→ **ASSIGNMENT**
For the material below, output exactly the span from the line with "Se -2.109 1.482 7.668" to the line with "Te 8.575 -1.327 6.252", including both, and nothing besides.

→ **MATERIAL PROVIDED**
Relaxed structures: Ag2CdSiSe2Te2

The amount of Zn in Ag2CdSiSe2Te2 was varied, by putting it in place of one Ag atom in cells of 32 and 16 atoms. In each cell the atoms and the lattice relaxed.

Zn substituting for Ag in Ag2CdSiSe2Te2 (C2), 12.5% Zn, relaxed in r2SCAN:
32
Lattice="-2.6226 6.1862 5.558 -2.6125 -6.1269 5.4969 13.439 -0.0108 -0.1065" pbc="T T T"
Zn 2.654 0.02 1.475
Se 7.249 -1.585 2.056
Se 0.642 1.389 2.079
Si 5.401 -2.827 2.637
Si -1.256 0.146 2.75
Se 3.528 -1.508 3.256
Se 10.42 1.465 3.308
Ag 1.494 -3.078 3.927
Ag 8.307 -0.022 3.949
Ag 1.432 3.046 3.965
Te 6.155 -4.317 4.572
Te 6.236 1.735 4.623
Te -0.486 -1.306 4.676
Te -0.504 4.874 4.785
Cd 10.825 -3.03 5.377
Cd 4.054 0.083 5.454
Cd 10.776 3.09 5.46
Te 1.984 -4.413 6.314
Te 8.712 4.87 6.294
Te 8.762 -1.316 6.367
Te 1.978 1.795 6.363
Ag 6.707 -3.087 6.989
Ag 6.708 3.067 7.004
Ag -0.011 -0.009 7.071
Se 4.557 -1.634 7.522
Se -2.109 1.482 7.668
Si 2.771 -2.883 8.26
Si -3.937 0.264 8.341
Se 0.964 -1.624 8.905
Se 7.664 1.47 8.885
Ag 5.464 0.008 9.381
Cd 1.506 0.046 10.966

Zn substituting for Ag in Ag2CdSiSe2Te2 (C2), 12.5% Zn, relaxed in PBEsol:
32
Lattice="-2.5992 6.1131 5.5022 -2.6038 -6.0988 5.4842 13.2385 0.0057 -0.1619" pbc="T T T"
Zn 2.604 0.016 1.453
Se 7.172 -1.574 2.015
Se 0.628 1.399 2.059
Si 5.312 -2.81 2.61
Si -1.267 0.145 2.733
Se 3.433 -1.501 3.235
Se 10.189 1.468 3.241
Ag 1.449 -3.059 3.904
Ag 8.158 -0.037 3.883
Ag 1.412 3.005 3.931
Te 6.058 -4.31 4.535
Te 6.141 1.703 4.562
Te -0.496 -1.315 4.653
Te -0.506 4.802 4.721
Cd 10.644 -3.01 5.304
Cd 3.992 0.072 5.405
Cd 10.609 3.067 5.371
Te 1.913 -4.395 6.247
Te 8.533 4.81 6.165
Te 8.575 -1.327 6.252
Te 1.904 1.743 6.282
Ag 6.586 -3.084 6.907
Ag 6.601 3.017 6.903
Ag -0.031 -0.04 7.011
Se 4.495 -1.63 7.443
Se -2.073 1.452 7.603
Si 2.697 -2.877 8.191
Si -3.915 0.235 8.277
Se 0.873 -1.623 8.836
Se 7.469 1.448 8.772
Ag 5.353 -0.025 9.284
Cd 1.449 0.009 10.891

Zn substituting for Ag in Ag2CdSiSe2Te2 (C2), 25% Zn, relaxed in r2SCAN:
16
Lattice="6.652 -3.0957 -0.1405 4.0035 3.128 5.4567 -2.6579 -6.1811 5.5459" pbc="T T T"
Zn 2.635 0.035 1.458
Se 7.277 -1.683 1.92
Si 5.345 -2.92 2.567
Se 3.502 -1.511 3.222
Ag 1.436 -3.053 3.967
Te 6.064 -4.378 4.542
Cd 4.053 -6.192 5.371
Cd 3.934 -0.011 5.468
Te 8.55 -1.338 6.173
Te 1.935 -4.464 6.339
Ag 6.539 -3.076 6.935
Se 4.449 -1.614 7.597
Si 2.647 -2.866 8.29
Se 7.479 -4.712 8.77
Ag 5.368 -6.191 9.364
Te 3.425 -4.395 10.233

Zn substituting for Ag in Ag2CdSiSe2Te2 (C2), 25% Zn, relaxed in PBEsol:
16
Lattice="6.5659 -3.0728 -0.1551 3.9363 3.0998 5.4046 -2.6294 -6.1198 5.5015" pbc="T T T"
Zn 2.593 0.024 1.439
Se 7.194 -1.648 1.9
Si 5.272 -2.896 2.541
Se 3.42 -1.514 3.203
Ag 1.396 -3.038 3.925
Te 6.005 -4.347 4.507
Cd 3.987 -6.131 5.314
Cd 3.882 0.002 5.403
Te 8.408 -1.344 6.102
Te 1.894 -4.423 6.252
Ag 6.432 -3.057 6.864
Se 4.411 -1.577 7.511
Si 2.592 -2.829 8.201
Se 7.329 -4.652 8.683
Ag 5.291 -6.143 9.288
Te 3.379 -4.363 10.129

→ **RESULT OF THIS TASK**
Se -2.109 1.482 7.668
Si 2.771 -2.883 8.26
Si -3.937 0.264 8.341
Se 0.964 -1.624 8.905
Se 7.664 1.47 8.885
Ag 5.464 0.008 9.381
Cd 1.506 0.046 10.966

Zn substituting for Ag in Ag2CdSiSe2Te2 (C2), 12.5% Zn, relaxed in PBEsol:
32
Lattice="-2.5992 6.1131 5.5022 -2.6038 -6.0988 5.4842 13.2385 0.0057 -0.1619" pbc="T T T"
Zn 2.604 0.016 1.453
Se 7.172 -1.574 2.015
Se 0.628 1.399 2.059
Si 5.312 -2.81 2.61
Si -1.267 0.145 2.733
Se 3.433 -1.501 3.235
Se 10.189 1.468 3.241
Ag 1.449 -3.059 3.904
Ag 8.158 -0.037 3.883
Ag 1.412 3.005 3.931
Te 6.058 -4.31 4.535
Te 6.141 1.703 4.562
Te -0.496 -1.315 4.653
Te -0.506 4.802 4.721
Cd 10.644 -3.01 5.304
Cd 3.992 0.072 5.405
Cd 10.609 3.067 5.371
Te 1.913 -4.395 6.247
Te 8.533 4.81 6.165
Te 8.575 -1.327 6.252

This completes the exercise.